I'm thinking of categorizing threads through #tagging. Right now it's not possible to query threads by topic, and I don't want to go all full-text or semantic search (yet at least). Without reading up on any best practices for a system like this, I'm thinking of the following process:
- user submits post to thread (also what happens on thread creation)
- store thread and return to user, but also kick off a background job to process the text content and categorize the thread based on tags found in it's posts
- add a (repeatable) c query parameter to /t that, if present, filters threads by catgeory
- add a op query paramter to /t that defaults to any, but can also be set to all to only include threads that has all the selected categories
To avoid a very complicated parser to extract tags, I'll restrict it to
- only try to extract tags from the last line
- the line must start with a '#' character
- tags are on the format #[a-z]{3,}
I have to make some UI changes if I want to display tags on posts as links to a thread query that includes the given tag. I think it would be best to gather the tags at the top of the thread and display it under the thread ID and author heading. If I’m using # to denote tags, I’ll start using $ to denote thread and post IDs instead of # to avoid any confusion.
If I've done everything correct, it should be possible to categorize threads now using the syntax described above. I dropped changing the symbol used to denote thread and post IDs, but might change that later.
#devlog
One UI thing I missed: don't include the thread-categories div if there are no categories to display.
Tweaked the UI a little. Removed the border between threads, and added a border-top on the categories div.
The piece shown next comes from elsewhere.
Calculated properties

Within DFT-r2SCAN, an O atom (bonded to 2 In and 2 Zn at 1.94 to 2.17 Å) in amorphous InGaZnO4 of low density (5.24 g/cm³) (defect-free, quenched sample 3) (remark: such values missed their lab check; a learned potential made the glass) is found to have a ¹⁷O quadrupole coupling constant (C_Q) of 1.84 MHz and an electric field gradient asymmetry parameter of 0.71.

That also removed the need to hide the categories div if it's empty. Also, my initial rough implemntation of categorization took the entire thread and processed all posts every time. Now it just takes the post that has been written and processes that.
I think I can call this feature complete. Only thing I'm considering is if I should remove the text line containing the tags from the post content after processing. Makes for a cleaner look. Or, I could keep it in the database and remove it when it's rendered. Either will work.
If I decide to remove it, I should take care to handle posts consisting of only tags correctly.